For those who aren't familiar with Edge.com, annually they ask their very smart members a profound question and prompt them to write essays with their answers. Every year there is a one to two page response to the answer. Some better than others, some related to one another, some completely left field. Some you might agree with, some you may've never even heard of. All about the same in profundity or mundane babble annually. Some years they are published on Edge's website and others they are compiled, edited and published in a book. I don't know why, but it happens. This question, a very good one, happens to be one that was published as a book.

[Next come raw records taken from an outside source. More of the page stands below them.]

Approximate values from a learned model (not first-principles results).

In4As3P in Pmn21, (010) surface
functional: ML-r²SCAN+rVV10
E_vac − E_VBM: 5.10 eV

Hg3BeSe4 in I-42m, (211)-oriented surface
functional: ML-r²SCAN
E_vac − E_VBM: 5.65 eV

CaRhSiO4(OH) in Pnma, (210)-oriented surface
functional: ML-GGA-PBEsol
E_vac − E_VBM: 5.04 eV

In6TeO12 in R-3, (0001)-oriented surface
functional: ML-r²SCAN
E_vac − E_VBM: 7.21 eV

C6H6CeNO8S in P1, (01-1)-oriented surface
functional: ML-r²SCAN+rVV10
E_vac − E_VBM: 4.26 eV

Rb4CaBr6 in R-3c, (10-11)-oriented surface
functional: ML-r²SCAN+rVV10
E_vac − E_VBM: 5.76 eV

ordered KMg0.5Cd0.5Br3 in Fm-3m, (211)-oriented surface
functional: ML-r²SCAN+rVV10
E_vac − E_VBM: 6.86 eV

CaSrNBr in R-3m, (01-12)-oriented surface
functional: ML-r²SCAN+rVV10
E_vac − E_VBM: 3.58 eV

BaSrGeSe4 in P21/m, (30-1)-oriented surface
functional: ML-r²SCAN+rVV10
E_vac − E_VBM: 4.67 eV

MgClF5 in I4/mcm, (100)-oriented surface
functional: ML-r²SCAN
E_vac − E_VBM: 8.59 eV

Tl2PdAs4O6S2 in P-4, (001) surface
functional: ML-r²SCAN+rVV10
E_vac − E_VBM: 5.37 eV

KAlSiS4 in I-4, (102)-oriented surface
functional: ML-r²SCAN+rVV10
E_vac − E_VBM: 5.74 eV

K6Ti2(BO3)4(WO4) in Fd-3, (100)-oriented surface
functional: ML-r²SCAN
E_vac − E_VBM: 4.69 eV

strontium monosulfide (SrS) in Fm-3m, (110)-oriented surface
functional: ML-r²SCAN+rVV10
E_vac − E_VBM: 4.54 eV

CdGeAsP in I212121, (110)-oriented surface
functional: ML-r²SCAN+rVV10
E_vac − E_VBM: 5.37 eV

Sr3In2ZrSi3O14 in P321, (10-10)-oriented surface
functional: ML-r²SCAN
E_vac − E_VBM: 6.16 eV

TiAl2SiSb2O12 in I4/mmm, (001) surface
functional: ML-r²SCAN
E_vac − E_VBM: 7.48 eV

ZrMoO5 in P212121, (101)-oriented surface
functional: ML-r²SCAN+rVV10
E_vac − E_VBM: 7.94 eV

CaCo3Ti4O12 in R3, (20-25)-oriented surface
functional: ML-r²SCAN
E_vac − E_VBM: 5.13 eV

copper(II) niobate (CuNb2O6) in C2/m, (10-1)-oriented surface
functional: ML-r²SCAN
E_vac − E_VBM: 7.03 eV

rubidium tetrathiophosphate (Rb3PS4) in Pnma, (111)-oriented surface
functional: ML-r²SCAN
E_vac − E_VBM: 4.10 eV

lutetium digermanate (Lu2Ge2O7) in C2/m, (110)-oriented surface
functional: ML-r²SCAN+rVV10
E_vac − E_VBM: 7.12 eV

InSiS3 in P-31m, (0001)-oriented surface
functional: ML-r²SCAN+rVV10
E_vac − E_VBM: 6.53 eV

K5SiBiAs2 in Pnma, (110)-oriented surface
functional: ML-r²SCAN
E_vac − E_VBM: 2.27 eV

The (60-1) surface of Fe6Al5 in C2/m was studied in ML-r2SCAN, where its surface energy equals 2.0 J/m2. the Zr3SiO8(100) surface in #65 was studied in ML-r2SCAN, where its surface energy equals 1.1 J/m2. the Cu7Al8ThO24(12-32) surface in #155 was studied in ML-r2SCAN, where its surface energy equals 1.6 J/m2. Within ML-r2SCAN, the Ca2InGaO5(010) surface in #36 is found to have a surface energy of 1.2 J/m2. Within ML-r2SCAN, the LiMgZnPS(11-20) surface in #156 is found to have a surface energy of 0.7 J/m2. Within ML-r2SCAN, the (111) surface of LiAg7O12 in Im-3 is found to have a surface energy of 0.8 J/m2. Within ML-r2SCAN, the (001) surface of BaZnS2 in Pnma is found to have a surface energy of 0.5 J/m2. the TbSnSi(131) surface in #63 was studied in ML-r2SCAN, where its surface energy equals 0.9 J/m2.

Estimates, from a fitted model

Table. ML-estimated band gap [eV].
Ba2LaInSe5: 2.31
Mg0.2Si0.8: 0.68
P-3m1 CdPt2O3: 0.88
BaZnBi2O5: 2.67
SrMnN3: 0.94
Ba3SnSb0.8In1.2Se8: 1.77
ClInSe: 2.71
Si3Bi2.95Y0.05O10.5: 4.03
# Neural-network predictions for materials that may not exist (not calculations)

1. R3̄c Al₂O₃ (011̄2) on a R3̄m B₆P (101̄1) substrate: ML-r2SCAN+rVV10 (remark: this method failed a lab check) work of separation W_sep 1.9 J/m^2
2. Pd3As2S8 in P-3m1, Pd migration by the vacancy mechanism, charge: 2, path: the easiest: ML-r2SCAN+rVV10 on a learned potential's paths diffusion barrier 1.4 eV
3. RhBiTe in P21/c, (10-3) surface: ML-r²SCAN r²SCAN adsorption energy of S -0.3 eV
4. SrAuO2 in C2/m: ML-r2SCAN+U effective mass (holes) 1.4 m_0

Estimates, from a fitted model

# ML-estimated refractive index n; ML-estimated Debye temperature [K]; ML-estimated formation enthalpy [eV/atom]
RbAlTe2O20H24 = 1.54 353 -1.21
CaTiSi2O7 = 1.80 636 -3.26
Na0.85Li0.15HoMo2O8 = 1.99 345 -2.52
Pr4N2O3 = 2.45 333 -2.80
Nd3Te2Ag5O13 = 2.11 314 -1.79
Rb2InI2Cl3 = 1.76 121 -1.53
NaBe4NbO7 = 1.86 730 -2.91
O1.893Y0.08Zr0.92 = 2.21 555 -3.81
BeAl1.88V0.12O4 [Pnma] = 1.76 952 -3.33
barium sulfite = 1.71 295 -2.48
In6PbSe10 = 2.96 178 -0.61
Sr4Ho6Sn2Ge6O29 = 1.83 398 -2.90
KYMo2O8 = 1.91 321 -2.54
SrSmPO = 2.73 330 -2.52
Tl3FeI5 = 2.41 100 -0.56
MnHVO4 = 2.04 436 -2.06
Ca3Co2Cl2O5 = 2.02 359 -2.36
DyBr0.97Cl0.03O = 2.01 236 -3.27
Ta2MnF12 = 1.46 211 -3.26
K2NiSe2 = 2.20 191 -0.95
cesium strontium chloride = 1.58 185 -2.66
MoLi6O6 = 1.92 606 -2.23
CdSbO2F = 2.01 248 -1.69
CoTaO4 = 2.36 496 -2.32
F2 = 1.41 157 -0.22
Na9Bi13Se24 = 3.83 191 -0.62
Rb2SiCl6 = 1.63 168 -1.86
Ba2AgClO6 = 1.96 253 -1.49
Ga2GeSb2O8 = 1.94 320 -1.83
N2H8Se0.7Te0.3Cl6 = 1.78 208 -0.44
Rb2Mn2W3O12 = 1.82 260 -2.24
Na2Ca2(SO4)3 = 1.54 416 -2.29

Y2Pt3AuGa4 (P-4m2) by ML-DFT-r2SCAN => formation energy -0.95 eV per atom
lanthanum oxide fluoride (P4/nmm), Cl dopant on an O site (ClO) by ML-r2SCAN with HSE06 band edges (remark: further charges may be stable) => ε(0/−) − Ev 5.68 eV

Estimates, from a fitted model

Columns: ML-estimated Young's modulus E [GPa]; ML-estimated Debye temperature Θ_D [kelvins]; ML-estimated melting temperature [K]; ML-estimated thermal conductivity [W/mK]; ML-estimated volume per atom [Å³/atom]
AsF (Pm-3m, no. 221): 22, 177, 433, 3.21, 18.77
Ti0.54V0.46N: 380, 769, 2516, 20.7, 9.26
HfZrTaNbAgC5: 320, 480, 2497, 15.4, 12.15
Zr5Mg5Al12Fe4Si6: 190, 506, 1493, 3.48, 16.15
ZrNbCoSi2C5: 230, 560, 1980, 14.6, 11.52
Ru0.13Ni0.87: 230, 445, 1618, 61, 11.33
Os0.02Al0.98: 100, 456, 969, 84, 16.73
PbS2O2.4N0.6: 43, 209, 806, 1.11, 17.29
Cl12P3S3Sc: 14, 171, 411, 1.10, 27.8
Er3V3Sb2S2O21: 90, 363, 1394, 2.05, 13.66
Ti0.2W0.8C: 572, 648, 3081, 42.3, 10.38
Hf4ZnC4N: 320, 452, 2728, 17.4, 12.28
CdCo2Rh5Se5: 120, 247, 1229, 3.62, 16.53
MoNbHf: 150, 273, 2339, 26.8, 18.63
Ge2SB: 90, 333, 1060, 24.0, 18.13
Zn0.99Co0.01O: 120, 423, 2117, 29.3, 12.03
ML estimates for known or invented materials (not first-principles results):

ML-r²SCAN+rVV10 with HSE06 band edges run on PdCoO2(0001)/La2SiO5(10-1), lattice match 2 (remark: this method failed a lab check) finished: n-type barrier height = 2.82 eV
ML-r²SCAN+rVV10 with HSE06 band edges run on Cmcm VB(010) on I-4 ZnAl2Se4(100) (remark: this method failed a lab check) finished: n-type barrier height = 1.67 eV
ML estimates for known or invented materials.

ML-r2SCAN+rVV10 predicts that bilayer InNH₃F₃ (remark: this method failed a lab check) has a reversible work of separation per unit interface area of 0.532 J/m².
compound, symmetry, system, functional, remark, result
In2Pd7PtZr2, P3m1, "V_Pd^{0}, Pd-rich", ML-r²SCAN, -, E_f 1.19 eV
crystalline CdNb/amorphous HfSiO4 interface, -, -, ML-r²SCAN, a learned potential made the glass, rigid work of separation 1.21 J m⁻²
ZrRh3 deposited on InAs(001), -, -, ML-r²SCAN, -, interfacial energy γ 0.39 J m⁻²
Ir(111) on MgF2(101) (rutile structure), -, -, ML-r2SCAN+rVV10 with HSE06 band edges, -, n-type Schottky barrier height 4.03 eV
Within ML-r2SCAN+rVV10, a La(001)/AlN(10−10) stack (remark: this method failed a lab check) is found to have a work of adhesion Wad (at most 2γ_metal) of 1.74 J m-2.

ScRh3/ZnO(0001) by ML-r2SCAN with HSE06 band edges (remark: this method failed a lab check) => electron barrier height -0.55 eV
LaC2/GaSb(100) by ML-r2SCAN with HSE06 band edges (remark: this method failed a lab check) => electron barrier height 0.07 eV
CoPt/GaN(10-10) by ML-r2SCAN with HSE06 band edges (remark: this method failed a lab check) => electron barrier height 1.38 eV
CuZn/6H-SiC(0001) by ML-r2SCAN with HSE06 band edges (remark: this method failed a lab check) => electron barrier height 1.25 eV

It's not that I don't like edge.com's effort to show us what smart people think. It's not even that I don't like the concept of the book or the question per se. It's just that a lot of the essays aren't worth reading. This book would have been much better if just a few contributors were posted and wrote a proper in-depth report on what we should be worried about. All the essays are just dangling opinions, prompting you to look up more for yourself. Some even babbled on for a page until the final paragraph let you know the premise of their argument. It's just a waste of reading time and energy.

You will definitely learn some new things reading this book, but you'll learn them on your own. There's no way that you'll truly enjoy this book if you want to learn something or leave feeling like you've enriched yourself. All this book does is give you more work to do.